Foreign investment into Latin America is poised to accelerate, but market structure issues must be solved to unlock flows. A new report from Nasdaq explores the opportunities (and expectations) for improving post-trade processes and standards.
The top survey takeaway is that 84% of respondents want to grow their Latin American exposures – but59% experience market inefficiencies that block or limit their investments. The prime culprit? Regional variance. From settlements to securities lending, collateral management and proxy voting, post-trade inefficiency and fragmentation is holding back investment.
What’s needed is regional consolidation or harmonization that lifts these roadblocks and lays the groundwork for the efficient operating model of tomorrow, according to the report.
Other insights:
- 70% of respondents identified the high cost of regional variance in processes and platforms as a significant blocker. This variance leads to high operational costs and risks, particularly for institutional investors who need to maintain different operating models for each market.

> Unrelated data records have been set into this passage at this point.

Computed values

* LiAgB2S4 (space group I-4): PBEsol hole mass (harmonic mean over directions) 0.973 m_e, shear modulus (Hill average) 37.12 GPa, Young's modulus (Hill average) 97.74 GPa, highest zone-centre vibration of the computed cell 670.7 cm⁻¹, energy of mixing from LiBS2 and AgBS2 in the I-42d structure -2.260 meV/atom, Poisson's ratio (Hill average) 0.316
* ZrSnC2 (space group P3m1): LDA (remark: doubtful: it includes the strain energy of another functional's geometry) formation energy 0.33 eV/atom
* PdAuO2 (space group R-3m): HSE12 density of states within about 0.2 eV of the Fermi level 0.396 states/eV per atom, mean Fermi velocity 5.692 10⁵ m/s
* Mo2PtRh (space group Cmmm): SCAN calculated band gap 0.00 eV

When galena (lead(II) sulfide) is calculated with DFT (PBE), the volume is 27.2 Å³ per atom. As measured, PbS (Fm-3m) has a volume of 25.86 Å³/atom (120 K, diffraction).

When Br substituting for S (site 2 of 4) in W3MoS4Te4 (Pm) (1 in 8) is calculated with r2SCAN meta-GGA, the density of states within about 0.4 eV of the Fermi level is 0.263 states/eV per atom.

When a 2D form of MoReS3Se (Pm) (1 ML) is calculated with rev-vdW-DF2 (remark: doubtful: it includes the strain energy of another functional's geometry), the formation energy is -0.56 eV per atom.

We ran PET-MAD-S 1.6 (machine-learned potential) on SnCdSeTe (R3m) and found that its formation energy is -0.43 eV per atom.

When a neutral titanium-site vacancy (V(Ti)) in Ba2ZrTiO6 (Fm-3m) (vs. pure elements, 40 atoms/cell) is calculated with PET-OMat-S+D3(BJ) (machine-learned potential), the formation energy is 15.09 eV.

We ran DFT (PBE) on a neutral selenium-site vacancy (V(Se)) (site 5 of 7) in W3MoSe7Te (Cm) (vs. pure elements, 24 atoms/cell) (remark: doubtful: it includes the strain energy of another functional's geometry) and found that its formation energy is 3.23 eV.

We ran PBE0@PBE on the (010) facet of InGa4AlN6 (Cm) (14.7 Å thick layer) and found that its computed band gap is 3.58 eV.

We ran DFT (PBEsol) on substitutional gold (Au(Mg)) in Mg (magnesium metal) (Fm-3m) (substitution level 1/27) and found that its density of states within about 0.4 eV of the Fermi level is 0.467 states/eV per atom.

We ran r2SCAN meta-GGA on the (100) facet of Li3In (I4/mmm) (6.3 Å thick layer) and found that its density of states within about 0.2 eV of the Fermi level is 0.423 states/eV per atom.

When the (010) surface of SnSi3 (Fmm2) (9.7 Å film, hydrogen-capped) is calculated with HSE06@PBE, the computed smallest direct gap is 1.534 eV.

We ran r2SCAN+D3(BJ) on RbKZn2F6 (Fm-3m) and found that its mean electron effective mass is 0.45 electron masses.

When lead at the bismuth position (Pb(Bi)) (site 1 of 2) in a sheet of Bi2InSbTe6 (substitution level 1/4) is calculated with PBE+D3(BJ) (remark: doubtful), the work function is 5.04 eV.

When the (100) surface of In5As4Sb (I-4m2) (4.4 Å film) is calculated with DFT-LDA, the electron affinity is 3.81 eV.

We ran PET-OMat-S (machine-learned potential) on WTa (Ama2) and found that its formation energy is 0.06 eV per atom.

We ran DFT-LDA on the (010) facet of Nb2S5 (Pmmn) (7.5 Å thick layer) and found that its surface energy is 0.61 J/m².

When the (10-10) surface of hexagonal InGaO3 (P63/mmc) (8.6 Å film) is calculated with PET-OMat-S (machine-learned potential), the surface energy is 0.85 J/m².

When ordered LiSe0.25S0.75 (P3m1) is calculated with PET-OMat-S (machine-learned potential), the formation energy is -0.93 eV per atom.

When the (100) facet of C11b tungsten disilicide (9.7 Å thick layer) is calculated with DFT (PBE), the work function is 4.91 eV. In experiments on WSi2 (I4/mmm), the work function is 4.62 eV.

When the (11-20) facet of Sr2H3I (P-3m1) (6.4 Å thick layer) is calculated with DFT (PBE), the ionization potential is 3.94 eV.

We ran DFT (PBEsol) on the (110) facet of B2 LiPd (8.3 Å thick layer) and found that its work function is 3.94 eV.

When the (10-10) surface of Mg3SeTe2 (P63mc) (3.9 Å film) is calculated with HSE06@PBE, the electron affinity is 2.80 eV.

We ran Stillinger-Weber (force field) on Zn3SeTe2 (P3m1) and found that its bulk modulus is 69 GPa.

We ran r2SCAN+D3(BJ) on a 2D form of Bi3SbSe3Te3 (Cm) (1 ML) and found that its computed band gap is 1.11 eV.

When the (11-20) facet of InAlPSb (R3m) (8.5 Å thick layer) is calculated with revPBE, the electron affinity is 3.89 eV.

- 61% of respondents experience high levels of failed lending/recalls and 67% face settlement fails due to low straight-through processing (STP) rates. The lack of automation in STP is a critical issue, particularly for wealth investors, who report STP rates below 55% across all Latin American markets.
- Managing the complexity of Latin American markets requires significant resources, equating to around 3x full-time headcounts for wealth investors and even more for institutional investors. This complexity results in high fixed costs and limits economies of scale, making it difficult for smaller firms to operate efficiently.
- Respondents expect significant savings from harmonizing processes and messaging standards across markets, with potential P&L improvements of up to 21% in areas like collateral movements and corporate actions. There is a clear call for standardization and regionalization to reduce costs and improve efficiency.